Hence, we need to act on the first derivation of the given term $f(x) = m{x^2} + nx + p$ then we will substitute the values like $x = 1,4,5$ which will lead us to the required answer.

Complete step-by-step solution:
Since from the given that we have the function $f(x) = m{x^2} + nx + p$ which is at the second-degree polynomial.
Now we need to act on the first derivation, due to the small difference in the process of derivation, we call it a differentiation function. So, the differentiation formula is $\dfrac{{dy}}{{dx}}$ . It shows that the difference in y is divided by the difference in x and also d is not the variable. Which can be represented in the polynomial as ${f^1}(x)$ (first derivation of the polynomial)

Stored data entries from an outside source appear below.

| Compound | Symmetry | Method | Remark | Result |
|---|---|---|---|---|
| CdZnTe<sub>2</sub>(110)–YPd<sub>3</sub> interface | - | ML-r2SCAN with HSE06 band edges | this method failed a lab check | electron barrier 0.5 eV |
| CoCr<sub>2</sub>Te | I4/mmm | ML-r²SCAN | - | formation energy 0.1 eV per atom |
| amorphous Ge7Ga5Te36Se52 | - | ML-HSE06 | a learned potential made the glass | predicted gap without tail states 1.6 eV |
| FrCrN<sub>2</sub> | P-4m2 | ML-r²SCAN | - | resistivity at 300 K 45 μΩ cm |
| BaCaAg | P2<sub>1</sub>/c | ML-r²SCAN | - | predicted band gap 0.0 eV |
| Tc<sub>2</sub>Co<sub>3</sub>Al(1 0 0) surface | Cmmm | ML-r²SCAN | - | work function 4.8 eV |
| P63/mmc Ti2AlN(10-10) on I4/mcm CuAl2(101), fit 2 | - | ML-r2SCAN+rVV10 | this method failed a lab check | work of separation 2.0 J/m² |
| Sc<sub>12</sub>Al<sub>3</sub>Ge<sub>2</sub>N<sub>7</sub> | P321 | ML-r²SCAN | - | bulk modulus 128 GPa |
| Ca<sub>4</sub>Tc<sub>3</sub>O<sub>10</sub> | I4/mmm | ML-r2SCAN+U | - | hole mass 2.2 m_e |
| monoclinic AlNbO<sub>4</sub>(001)/TiO<sub>2</sub>(101) (I4<sub>1</sub>/amd) interface | - | ML-r2SCAN+rVV10 with HSE06 band edges | - | valence offset (film less substrate) 0.0 eV |
| AlGe2Si2As | P3m1 | ML-r2SCAN+rVV10 | - | mean lattice thermal conductivity with one isotope of each element at 300 K by the Boltzmann equation in r2SCAN 93 W/(m K) |
| ordered BeSi<sub>0.5</sub>Ge<sub>0.5</sub>N<sub>2</sub>(0 1 0) surface | Pc | ML-r²SCAN | - | adsorption energy of CO by r2SCAN -1.2 eV |
| BaMg<sub>4</sub>Zn<sub>9</sub> | I4/mcm | ML-r²SCAN | - | bulk modulus 60 GPa |
| Mg<sub>4</sub>AlHg<sub>3</sub>I<sub>12</sub> | P4/mnc | ML-r2SCAN+U+rVV10 | - | predicted band gap 0.6 eV |
| Cu<sub>3</sub>SnO<sub>5</sub> | Cm | ML-r²SCAN | - | static dielectric constant 12 |
| LaIrH<sub>4</sub> | Cmcm | ML-r²SCAN | - | resistivity at 300 K 37 μΩ cm |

Hence, we get the first derivation polynomial as $f(x) = m{x^2} + nx + p \Rightarrow {f^1}(x) = 2mx + n$
Since in differentiation, the derivative of $x$ raised to the power is denoted by $\dfrac{d}{{dx}}\left( {{x^n}} \right) = n{x^{n - 1}}$ .
Now substitute the values of $x = 1,4,5$ then we see that ${f^1}(x) = 2mx + n \Rightarrow {f^1}(1) = 2m + n$ where $x = 1$ and ${f^1}(x) = 2mx + n \Rightarrow {f^1}(4) = 8m + n$ where $x = 4$ and ${f^1}(x) = 2mx + n \Rightarrow {f^1}(5) = 10m + n$ where $x = 5$
Thus, the required value is ${f^1}(1) + {f^1}(4) - {f^1}(5)$ substituting the values we get ${f^1}(1) + {f^1}(4) - {f^1}(5) = 2m + n + 8m + n - 10m - n$
Further solving with the addition and subtraction operation we have ${f^1}(1) + {f^1}(4) - {f^1}(5) = 2m + n + 8m + n - 10m - n = n$
Therefore, the option $3)n$ is correct.

Note: Differentiation and integration are inverse processes like a derivative of $\dfrac{{d({x^2})}}{{dx}} = 2x$and the integration is $\int {2xdx = \dfrac{{2{x^2}}}{2}} \Rightarrow {x^2}$
In differentiation, the derivative of $x$ raised to the power is denoted by $\dfrac{d}{{dx}}\left( {{x^n}} \right) = n{x^{n - 1}}$ .
Integration is the process of inverse differentiation.
Process of finding the functions whose derivative is given named anti-differentiation or integration.
Integration is the process of adding the slices to find their whole.
It can be used to find the area, volume, and central points.
The integration is $\int\limits_a^b {f(x)dx}$ the value of the anti-differentiation at the upper limit b and the lower limit a with the same anti-differentiation.